Task prompt: Take the records below from their first line to the line with "anions) -0.35 eV", and restate those lines word for word.
====
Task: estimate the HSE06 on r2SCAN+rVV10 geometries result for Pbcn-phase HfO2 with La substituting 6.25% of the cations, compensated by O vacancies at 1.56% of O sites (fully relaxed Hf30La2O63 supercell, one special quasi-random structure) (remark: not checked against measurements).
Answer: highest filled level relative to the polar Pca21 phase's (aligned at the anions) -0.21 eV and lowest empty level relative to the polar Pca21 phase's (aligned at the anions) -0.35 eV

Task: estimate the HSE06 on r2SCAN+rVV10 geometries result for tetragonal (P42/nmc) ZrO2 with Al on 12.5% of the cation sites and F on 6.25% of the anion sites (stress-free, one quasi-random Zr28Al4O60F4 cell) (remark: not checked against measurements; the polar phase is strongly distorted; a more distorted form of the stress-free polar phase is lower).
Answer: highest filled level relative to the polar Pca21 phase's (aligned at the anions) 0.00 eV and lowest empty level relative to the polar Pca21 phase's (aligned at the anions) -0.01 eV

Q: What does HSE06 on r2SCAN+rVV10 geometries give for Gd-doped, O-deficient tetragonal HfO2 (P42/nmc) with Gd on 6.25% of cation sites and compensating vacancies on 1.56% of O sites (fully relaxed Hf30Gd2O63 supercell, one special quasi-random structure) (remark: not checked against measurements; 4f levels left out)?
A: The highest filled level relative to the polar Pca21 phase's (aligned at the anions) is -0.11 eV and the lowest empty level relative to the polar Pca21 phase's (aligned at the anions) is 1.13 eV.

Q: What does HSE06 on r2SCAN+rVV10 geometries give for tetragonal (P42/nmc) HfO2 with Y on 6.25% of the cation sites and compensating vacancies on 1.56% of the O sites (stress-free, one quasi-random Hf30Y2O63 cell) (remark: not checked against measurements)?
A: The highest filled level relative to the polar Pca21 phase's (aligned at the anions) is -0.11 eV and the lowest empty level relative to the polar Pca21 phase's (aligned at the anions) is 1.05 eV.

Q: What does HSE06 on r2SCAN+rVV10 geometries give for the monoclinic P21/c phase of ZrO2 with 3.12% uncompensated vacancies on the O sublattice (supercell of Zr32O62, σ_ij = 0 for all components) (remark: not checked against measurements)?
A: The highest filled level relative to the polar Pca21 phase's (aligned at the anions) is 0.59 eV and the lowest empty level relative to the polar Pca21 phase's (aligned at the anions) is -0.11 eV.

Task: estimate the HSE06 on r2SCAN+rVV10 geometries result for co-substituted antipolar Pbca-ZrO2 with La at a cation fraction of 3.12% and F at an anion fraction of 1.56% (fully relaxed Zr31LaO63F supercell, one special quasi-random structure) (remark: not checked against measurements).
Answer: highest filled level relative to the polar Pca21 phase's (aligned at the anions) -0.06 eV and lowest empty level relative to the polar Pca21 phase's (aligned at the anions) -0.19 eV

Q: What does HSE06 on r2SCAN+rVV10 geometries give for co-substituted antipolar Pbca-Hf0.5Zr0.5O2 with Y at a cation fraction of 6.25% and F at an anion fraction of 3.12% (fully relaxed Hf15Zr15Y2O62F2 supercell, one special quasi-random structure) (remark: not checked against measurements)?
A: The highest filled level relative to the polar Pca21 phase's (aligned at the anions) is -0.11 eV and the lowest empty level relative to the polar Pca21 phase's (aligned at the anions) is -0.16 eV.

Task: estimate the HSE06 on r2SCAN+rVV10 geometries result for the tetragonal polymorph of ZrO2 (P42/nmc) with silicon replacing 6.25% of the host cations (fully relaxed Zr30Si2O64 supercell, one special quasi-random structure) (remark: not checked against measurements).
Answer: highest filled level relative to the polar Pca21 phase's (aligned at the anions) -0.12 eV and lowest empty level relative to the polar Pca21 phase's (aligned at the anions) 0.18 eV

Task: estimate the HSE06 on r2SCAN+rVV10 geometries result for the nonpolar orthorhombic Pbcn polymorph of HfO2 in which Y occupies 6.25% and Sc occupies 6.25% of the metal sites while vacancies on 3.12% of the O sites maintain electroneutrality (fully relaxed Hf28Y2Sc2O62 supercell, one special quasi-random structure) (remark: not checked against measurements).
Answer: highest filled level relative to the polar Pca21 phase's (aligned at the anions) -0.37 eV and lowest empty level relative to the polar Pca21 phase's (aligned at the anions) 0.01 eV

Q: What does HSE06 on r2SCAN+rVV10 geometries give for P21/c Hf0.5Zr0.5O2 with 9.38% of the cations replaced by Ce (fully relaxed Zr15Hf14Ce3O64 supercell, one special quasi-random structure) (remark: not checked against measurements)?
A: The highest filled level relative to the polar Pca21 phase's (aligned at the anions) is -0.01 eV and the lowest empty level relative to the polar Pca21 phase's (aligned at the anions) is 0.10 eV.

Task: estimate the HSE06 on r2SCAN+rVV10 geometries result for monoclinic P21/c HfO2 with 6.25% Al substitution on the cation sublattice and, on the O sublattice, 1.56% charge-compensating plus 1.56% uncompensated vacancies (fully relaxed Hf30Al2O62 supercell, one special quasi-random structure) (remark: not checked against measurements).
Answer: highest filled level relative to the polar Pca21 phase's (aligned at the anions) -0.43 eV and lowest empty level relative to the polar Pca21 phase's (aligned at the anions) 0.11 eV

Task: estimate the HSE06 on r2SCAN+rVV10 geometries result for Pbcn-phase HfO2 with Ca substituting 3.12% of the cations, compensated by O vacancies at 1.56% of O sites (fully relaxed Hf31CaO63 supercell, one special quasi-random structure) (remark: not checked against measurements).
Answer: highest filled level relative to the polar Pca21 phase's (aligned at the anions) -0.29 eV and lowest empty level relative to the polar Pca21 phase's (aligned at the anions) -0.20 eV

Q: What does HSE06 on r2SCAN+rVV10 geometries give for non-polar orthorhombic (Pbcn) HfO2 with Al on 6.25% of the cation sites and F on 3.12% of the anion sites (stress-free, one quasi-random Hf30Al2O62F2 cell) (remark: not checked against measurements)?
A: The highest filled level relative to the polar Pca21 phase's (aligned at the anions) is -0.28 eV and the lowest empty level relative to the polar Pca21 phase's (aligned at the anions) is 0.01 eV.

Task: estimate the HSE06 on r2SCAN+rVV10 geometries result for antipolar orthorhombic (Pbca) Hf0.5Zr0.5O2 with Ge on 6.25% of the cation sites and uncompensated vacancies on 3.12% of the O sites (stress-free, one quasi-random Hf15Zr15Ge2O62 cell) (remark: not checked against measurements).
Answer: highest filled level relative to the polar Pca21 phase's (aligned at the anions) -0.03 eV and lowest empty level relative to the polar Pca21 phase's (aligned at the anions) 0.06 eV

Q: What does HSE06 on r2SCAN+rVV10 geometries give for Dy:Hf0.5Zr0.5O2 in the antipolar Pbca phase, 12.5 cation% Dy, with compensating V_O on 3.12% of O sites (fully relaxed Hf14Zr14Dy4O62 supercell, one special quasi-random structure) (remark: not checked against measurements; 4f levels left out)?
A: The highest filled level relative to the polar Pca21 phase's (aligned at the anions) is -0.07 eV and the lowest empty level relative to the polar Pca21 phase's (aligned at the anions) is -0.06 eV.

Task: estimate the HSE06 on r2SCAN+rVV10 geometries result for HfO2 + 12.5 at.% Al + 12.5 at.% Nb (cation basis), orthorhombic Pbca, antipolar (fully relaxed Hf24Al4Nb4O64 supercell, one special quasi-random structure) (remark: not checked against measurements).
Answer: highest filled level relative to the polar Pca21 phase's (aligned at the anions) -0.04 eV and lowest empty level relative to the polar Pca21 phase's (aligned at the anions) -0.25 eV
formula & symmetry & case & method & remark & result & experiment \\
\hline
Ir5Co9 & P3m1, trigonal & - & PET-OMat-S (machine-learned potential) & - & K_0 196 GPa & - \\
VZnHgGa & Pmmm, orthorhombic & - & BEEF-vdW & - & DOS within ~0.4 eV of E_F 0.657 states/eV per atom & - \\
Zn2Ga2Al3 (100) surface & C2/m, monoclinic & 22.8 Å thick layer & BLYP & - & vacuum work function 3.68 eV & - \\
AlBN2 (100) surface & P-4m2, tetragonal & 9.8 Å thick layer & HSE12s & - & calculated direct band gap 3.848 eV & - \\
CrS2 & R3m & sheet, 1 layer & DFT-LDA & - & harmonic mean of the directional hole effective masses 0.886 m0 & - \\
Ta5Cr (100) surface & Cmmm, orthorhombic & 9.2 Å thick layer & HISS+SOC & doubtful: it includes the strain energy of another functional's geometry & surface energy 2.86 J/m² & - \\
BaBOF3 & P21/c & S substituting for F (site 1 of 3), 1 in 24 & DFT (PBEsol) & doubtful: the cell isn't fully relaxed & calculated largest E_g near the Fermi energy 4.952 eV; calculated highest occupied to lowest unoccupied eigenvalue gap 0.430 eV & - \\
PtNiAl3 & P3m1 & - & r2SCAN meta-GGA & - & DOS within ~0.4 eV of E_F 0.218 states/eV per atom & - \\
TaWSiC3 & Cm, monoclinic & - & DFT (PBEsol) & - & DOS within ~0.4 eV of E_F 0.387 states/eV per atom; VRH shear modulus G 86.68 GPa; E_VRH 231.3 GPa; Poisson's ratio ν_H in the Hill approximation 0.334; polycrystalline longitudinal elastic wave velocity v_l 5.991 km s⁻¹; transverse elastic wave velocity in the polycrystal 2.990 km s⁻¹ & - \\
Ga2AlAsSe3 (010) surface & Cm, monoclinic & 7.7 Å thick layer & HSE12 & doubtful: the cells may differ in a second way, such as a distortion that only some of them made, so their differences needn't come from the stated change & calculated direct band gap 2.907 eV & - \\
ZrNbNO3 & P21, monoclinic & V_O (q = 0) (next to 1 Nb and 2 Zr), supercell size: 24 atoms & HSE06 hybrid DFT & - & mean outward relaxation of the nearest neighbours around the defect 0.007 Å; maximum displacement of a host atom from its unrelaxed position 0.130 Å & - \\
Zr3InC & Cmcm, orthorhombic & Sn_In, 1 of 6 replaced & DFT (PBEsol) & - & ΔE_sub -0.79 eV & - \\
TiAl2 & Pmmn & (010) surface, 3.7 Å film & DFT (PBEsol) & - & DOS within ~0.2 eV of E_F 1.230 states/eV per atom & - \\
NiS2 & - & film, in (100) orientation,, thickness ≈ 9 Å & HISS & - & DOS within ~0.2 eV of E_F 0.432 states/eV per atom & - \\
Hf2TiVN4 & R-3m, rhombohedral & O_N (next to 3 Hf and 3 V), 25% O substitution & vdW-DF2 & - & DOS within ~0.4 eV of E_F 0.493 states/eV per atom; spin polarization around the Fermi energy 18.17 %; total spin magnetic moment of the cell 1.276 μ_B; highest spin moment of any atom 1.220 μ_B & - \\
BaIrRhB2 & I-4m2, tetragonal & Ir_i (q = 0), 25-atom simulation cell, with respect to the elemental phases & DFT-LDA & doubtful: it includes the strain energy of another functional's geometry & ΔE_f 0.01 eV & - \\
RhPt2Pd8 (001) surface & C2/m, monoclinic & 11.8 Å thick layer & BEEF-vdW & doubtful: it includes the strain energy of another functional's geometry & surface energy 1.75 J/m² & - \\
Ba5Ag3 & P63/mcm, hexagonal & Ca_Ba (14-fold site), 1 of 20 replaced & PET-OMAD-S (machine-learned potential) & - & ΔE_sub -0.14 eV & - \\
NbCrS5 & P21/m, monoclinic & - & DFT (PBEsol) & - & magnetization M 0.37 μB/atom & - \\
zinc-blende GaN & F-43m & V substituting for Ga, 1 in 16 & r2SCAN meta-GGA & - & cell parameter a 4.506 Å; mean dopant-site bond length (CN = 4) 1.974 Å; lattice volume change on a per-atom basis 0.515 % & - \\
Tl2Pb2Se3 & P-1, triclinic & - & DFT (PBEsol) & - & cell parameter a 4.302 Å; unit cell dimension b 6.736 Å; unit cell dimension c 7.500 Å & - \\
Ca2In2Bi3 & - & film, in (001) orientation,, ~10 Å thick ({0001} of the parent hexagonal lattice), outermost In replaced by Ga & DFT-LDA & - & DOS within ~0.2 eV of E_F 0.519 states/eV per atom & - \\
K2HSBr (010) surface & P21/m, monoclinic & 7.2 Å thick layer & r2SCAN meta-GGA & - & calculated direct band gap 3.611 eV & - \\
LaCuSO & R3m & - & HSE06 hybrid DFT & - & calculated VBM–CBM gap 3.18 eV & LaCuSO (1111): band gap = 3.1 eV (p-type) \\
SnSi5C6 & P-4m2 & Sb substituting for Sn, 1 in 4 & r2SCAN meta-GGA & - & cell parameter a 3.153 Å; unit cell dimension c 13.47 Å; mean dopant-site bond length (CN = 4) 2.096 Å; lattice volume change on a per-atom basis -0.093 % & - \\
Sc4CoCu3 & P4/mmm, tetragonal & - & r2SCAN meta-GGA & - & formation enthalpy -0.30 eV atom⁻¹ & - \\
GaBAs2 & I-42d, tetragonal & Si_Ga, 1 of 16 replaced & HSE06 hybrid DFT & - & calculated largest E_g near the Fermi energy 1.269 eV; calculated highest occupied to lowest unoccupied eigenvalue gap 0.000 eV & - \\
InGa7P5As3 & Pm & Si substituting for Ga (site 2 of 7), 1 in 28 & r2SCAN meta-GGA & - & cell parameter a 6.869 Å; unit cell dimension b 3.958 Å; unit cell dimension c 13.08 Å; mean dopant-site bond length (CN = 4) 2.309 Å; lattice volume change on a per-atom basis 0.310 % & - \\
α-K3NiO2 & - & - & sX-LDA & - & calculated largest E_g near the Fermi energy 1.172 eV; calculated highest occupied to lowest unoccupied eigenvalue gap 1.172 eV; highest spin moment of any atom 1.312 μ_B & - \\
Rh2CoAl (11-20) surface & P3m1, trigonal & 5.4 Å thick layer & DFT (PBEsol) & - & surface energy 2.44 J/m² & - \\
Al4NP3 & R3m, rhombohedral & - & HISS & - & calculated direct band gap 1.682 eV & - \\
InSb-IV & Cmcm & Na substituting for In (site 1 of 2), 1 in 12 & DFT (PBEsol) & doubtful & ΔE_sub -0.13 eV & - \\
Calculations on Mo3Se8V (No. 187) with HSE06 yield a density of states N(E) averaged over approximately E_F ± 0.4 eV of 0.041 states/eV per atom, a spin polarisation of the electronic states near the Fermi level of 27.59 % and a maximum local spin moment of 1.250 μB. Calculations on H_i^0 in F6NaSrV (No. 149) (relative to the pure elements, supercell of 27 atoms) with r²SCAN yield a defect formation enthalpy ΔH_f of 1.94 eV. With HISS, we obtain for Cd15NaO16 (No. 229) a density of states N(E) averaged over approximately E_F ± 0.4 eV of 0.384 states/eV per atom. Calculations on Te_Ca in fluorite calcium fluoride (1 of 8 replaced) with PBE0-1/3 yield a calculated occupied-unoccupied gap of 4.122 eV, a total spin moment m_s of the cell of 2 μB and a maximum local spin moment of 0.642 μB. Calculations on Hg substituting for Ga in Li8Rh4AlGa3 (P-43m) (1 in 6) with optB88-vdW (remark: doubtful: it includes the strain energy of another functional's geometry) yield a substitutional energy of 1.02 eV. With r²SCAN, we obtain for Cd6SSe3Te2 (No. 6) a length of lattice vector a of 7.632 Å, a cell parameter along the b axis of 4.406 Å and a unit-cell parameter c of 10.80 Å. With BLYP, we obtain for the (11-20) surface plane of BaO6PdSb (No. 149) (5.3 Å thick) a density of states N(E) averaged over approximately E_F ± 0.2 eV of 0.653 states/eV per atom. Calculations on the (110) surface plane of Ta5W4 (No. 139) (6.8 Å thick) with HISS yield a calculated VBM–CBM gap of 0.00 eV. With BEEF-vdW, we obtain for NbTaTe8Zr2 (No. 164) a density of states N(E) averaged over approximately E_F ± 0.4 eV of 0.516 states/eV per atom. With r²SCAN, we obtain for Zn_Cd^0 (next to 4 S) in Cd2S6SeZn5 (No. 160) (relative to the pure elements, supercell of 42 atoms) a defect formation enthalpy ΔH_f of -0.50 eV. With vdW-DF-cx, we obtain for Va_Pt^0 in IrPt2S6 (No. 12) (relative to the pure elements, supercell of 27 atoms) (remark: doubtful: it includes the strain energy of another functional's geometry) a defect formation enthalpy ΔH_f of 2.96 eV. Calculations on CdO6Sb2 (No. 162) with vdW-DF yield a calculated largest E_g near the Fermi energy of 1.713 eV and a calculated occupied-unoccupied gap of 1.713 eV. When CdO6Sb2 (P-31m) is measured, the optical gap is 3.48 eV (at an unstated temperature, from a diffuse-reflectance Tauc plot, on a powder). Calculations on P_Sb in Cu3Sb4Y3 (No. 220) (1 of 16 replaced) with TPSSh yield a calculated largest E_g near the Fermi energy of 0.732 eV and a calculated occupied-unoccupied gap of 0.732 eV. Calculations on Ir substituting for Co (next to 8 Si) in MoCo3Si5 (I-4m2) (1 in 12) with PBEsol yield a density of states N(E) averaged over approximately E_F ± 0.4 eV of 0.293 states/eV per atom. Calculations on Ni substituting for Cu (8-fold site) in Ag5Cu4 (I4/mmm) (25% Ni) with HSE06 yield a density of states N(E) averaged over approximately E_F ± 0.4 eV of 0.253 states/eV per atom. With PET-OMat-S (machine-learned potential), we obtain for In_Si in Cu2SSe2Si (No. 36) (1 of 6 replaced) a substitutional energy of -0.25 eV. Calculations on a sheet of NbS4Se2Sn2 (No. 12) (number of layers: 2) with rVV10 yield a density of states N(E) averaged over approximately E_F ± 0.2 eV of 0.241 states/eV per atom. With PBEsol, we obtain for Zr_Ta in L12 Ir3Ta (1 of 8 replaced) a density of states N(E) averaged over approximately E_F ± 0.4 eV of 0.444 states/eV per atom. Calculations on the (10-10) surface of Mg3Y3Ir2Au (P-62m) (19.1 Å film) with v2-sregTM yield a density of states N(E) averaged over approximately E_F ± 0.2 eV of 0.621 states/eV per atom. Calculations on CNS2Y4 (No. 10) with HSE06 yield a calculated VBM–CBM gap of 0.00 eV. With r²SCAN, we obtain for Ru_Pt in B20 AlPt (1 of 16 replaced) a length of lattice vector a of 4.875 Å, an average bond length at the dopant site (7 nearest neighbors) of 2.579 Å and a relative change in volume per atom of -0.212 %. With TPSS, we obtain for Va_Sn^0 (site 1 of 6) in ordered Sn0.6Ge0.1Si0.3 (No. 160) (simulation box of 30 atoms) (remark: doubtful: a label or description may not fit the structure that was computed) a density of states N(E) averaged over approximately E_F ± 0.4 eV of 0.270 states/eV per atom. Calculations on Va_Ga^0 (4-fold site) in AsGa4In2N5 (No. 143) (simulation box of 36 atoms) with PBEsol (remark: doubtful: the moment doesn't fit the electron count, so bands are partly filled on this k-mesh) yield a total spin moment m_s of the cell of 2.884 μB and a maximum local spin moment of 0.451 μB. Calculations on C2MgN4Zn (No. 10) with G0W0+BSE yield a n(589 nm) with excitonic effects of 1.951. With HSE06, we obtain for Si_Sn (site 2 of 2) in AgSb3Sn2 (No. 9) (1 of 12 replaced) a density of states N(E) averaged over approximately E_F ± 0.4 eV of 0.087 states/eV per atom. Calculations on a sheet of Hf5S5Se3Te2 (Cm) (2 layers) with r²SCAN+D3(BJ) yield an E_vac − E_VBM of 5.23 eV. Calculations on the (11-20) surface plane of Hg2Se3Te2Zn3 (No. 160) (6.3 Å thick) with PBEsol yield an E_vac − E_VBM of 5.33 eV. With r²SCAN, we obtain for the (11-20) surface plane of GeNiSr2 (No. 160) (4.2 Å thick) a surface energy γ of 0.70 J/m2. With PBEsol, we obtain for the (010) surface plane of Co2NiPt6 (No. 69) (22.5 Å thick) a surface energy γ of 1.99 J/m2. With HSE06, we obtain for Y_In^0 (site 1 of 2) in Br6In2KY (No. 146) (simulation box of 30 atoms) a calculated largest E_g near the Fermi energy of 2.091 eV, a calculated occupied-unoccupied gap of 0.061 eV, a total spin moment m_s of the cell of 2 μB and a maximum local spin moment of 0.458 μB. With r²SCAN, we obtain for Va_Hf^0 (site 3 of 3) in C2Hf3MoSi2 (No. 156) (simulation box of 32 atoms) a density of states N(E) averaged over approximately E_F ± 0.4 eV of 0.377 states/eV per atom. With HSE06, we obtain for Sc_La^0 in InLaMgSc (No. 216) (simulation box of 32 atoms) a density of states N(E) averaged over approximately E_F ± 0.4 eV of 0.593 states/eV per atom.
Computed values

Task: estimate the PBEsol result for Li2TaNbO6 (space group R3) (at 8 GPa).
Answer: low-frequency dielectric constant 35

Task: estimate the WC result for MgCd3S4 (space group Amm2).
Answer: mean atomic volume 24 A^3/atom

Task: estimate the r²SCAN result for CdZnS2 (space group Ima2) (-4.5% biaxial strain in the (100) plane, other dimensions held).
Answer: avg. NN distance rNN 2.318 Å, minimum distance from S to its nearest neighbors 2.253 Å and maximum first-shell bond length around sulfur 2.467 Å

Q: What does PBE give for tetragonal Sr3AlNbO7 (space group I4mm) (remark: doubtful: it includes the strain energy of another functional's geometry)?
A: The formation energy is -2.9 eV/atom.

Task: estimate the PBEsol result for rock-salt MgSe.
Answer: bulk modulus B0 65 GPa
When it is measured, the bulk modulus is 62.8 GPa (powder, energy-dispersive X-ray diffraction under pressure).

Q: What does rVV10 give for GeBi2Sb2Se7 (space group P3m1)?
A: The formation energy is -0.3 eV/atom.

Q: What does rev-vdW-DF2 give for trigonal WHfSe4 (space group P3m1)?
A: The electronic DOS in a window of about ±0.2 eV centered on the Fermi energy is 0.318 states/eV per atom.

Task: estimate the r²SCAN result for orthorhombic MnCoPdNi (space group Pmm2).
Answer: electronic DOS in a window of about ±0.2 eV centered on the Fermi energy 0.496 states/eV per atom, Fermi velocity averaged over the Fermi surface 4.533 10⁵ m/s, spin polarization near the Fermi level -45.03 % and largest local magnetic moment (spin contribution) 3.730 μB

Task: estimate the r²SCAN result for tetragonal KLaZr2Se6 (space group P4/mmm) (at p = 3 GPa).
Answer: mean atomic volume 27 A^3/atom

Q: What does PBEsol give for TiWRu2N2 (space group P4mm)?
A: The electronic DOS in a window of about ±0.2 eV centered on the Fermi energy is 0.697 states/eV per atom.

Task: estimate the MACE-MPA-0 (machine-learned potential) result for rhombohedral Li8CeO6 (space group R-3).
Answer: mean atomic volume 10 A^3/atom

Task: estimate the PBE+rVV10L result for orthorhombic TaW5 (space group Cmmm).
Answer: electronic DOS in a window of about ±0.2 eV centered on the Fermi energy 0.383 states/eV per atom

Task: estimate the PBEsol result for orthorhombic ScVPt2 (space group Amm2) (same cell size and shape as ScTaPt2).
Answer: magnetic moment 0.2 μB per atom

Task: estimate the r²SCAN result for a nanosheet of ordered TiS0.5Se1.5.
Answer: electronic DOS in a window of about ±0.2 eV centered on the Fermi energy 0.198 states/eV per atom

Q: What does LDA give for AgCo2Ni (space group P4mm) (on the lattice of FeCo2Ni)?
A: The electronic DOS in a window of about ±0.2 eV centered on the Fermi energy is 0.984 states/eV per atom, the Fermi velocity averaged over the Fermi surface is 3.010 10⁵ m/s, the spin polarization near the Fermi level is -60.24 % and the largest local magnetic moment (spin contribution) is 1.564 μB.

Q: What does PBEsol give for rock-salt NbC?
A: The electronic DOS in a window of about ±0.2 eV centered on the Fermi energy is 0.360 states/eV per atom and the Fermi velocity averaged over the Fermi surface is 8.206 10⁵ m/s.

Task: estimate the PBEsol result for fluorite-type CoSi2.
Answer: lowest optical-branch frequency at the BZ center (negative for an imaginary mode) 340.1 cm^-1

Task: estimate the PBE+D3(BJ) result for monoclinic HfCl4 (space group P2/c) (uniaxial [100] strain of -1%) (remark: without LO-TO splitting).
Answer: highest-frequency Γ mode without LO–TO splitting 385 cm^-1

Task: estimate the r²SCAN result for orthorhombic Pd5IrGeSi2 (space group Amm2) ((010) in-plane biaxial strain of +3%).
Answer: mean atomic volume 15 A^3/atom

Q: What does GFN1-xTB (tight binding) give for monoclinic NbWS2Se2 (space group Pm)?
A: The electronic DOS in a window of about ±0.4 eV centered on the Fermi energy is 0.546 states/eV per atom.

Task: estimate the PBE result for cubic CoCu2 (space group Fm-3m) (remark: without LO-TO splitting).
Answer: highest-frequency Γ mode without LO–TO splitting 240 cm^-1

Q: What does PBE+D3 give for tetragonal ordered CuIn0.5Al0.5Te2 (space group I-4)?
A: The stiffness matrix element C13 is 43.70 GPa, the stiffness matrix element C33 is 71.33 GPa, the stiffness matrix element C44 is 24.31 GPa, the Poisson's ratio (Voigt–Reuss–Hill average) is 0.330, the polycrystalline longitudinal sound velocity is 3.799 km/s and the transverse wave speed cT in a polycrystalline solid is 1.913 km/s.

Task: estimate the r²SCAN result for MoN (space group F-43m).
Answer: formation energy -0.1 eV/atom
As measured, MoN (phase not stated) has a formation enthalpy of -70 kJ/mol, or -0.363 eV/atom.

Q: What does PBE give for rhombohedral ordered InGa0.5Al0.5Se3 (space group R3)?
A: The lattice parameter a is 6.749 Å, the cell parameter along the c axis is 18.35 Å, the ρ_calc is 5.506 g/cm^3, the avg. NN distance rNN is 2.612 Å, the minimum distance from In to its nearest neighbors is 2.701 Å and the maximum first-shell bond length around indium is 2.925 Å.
====
Solution to the problem:
Task: estimate the HSE06 on r2SCAN+rVV10 geometries result for Pbcn-phase HfO2 with La substituting 6.25% of the cations, compensated by O vacancies at 1.56% of O sites (fully relaxed Hf30La2O63 supercell, one special quasi-random structure) (remark: not checked against measurements).
Answer: highest filled level relative to the polar Pca21 phase's (aligned at the anions) -0.21 eV and lowest empty level relative to the polar Pca21 phase's (aligned at the anions) -0.35 eV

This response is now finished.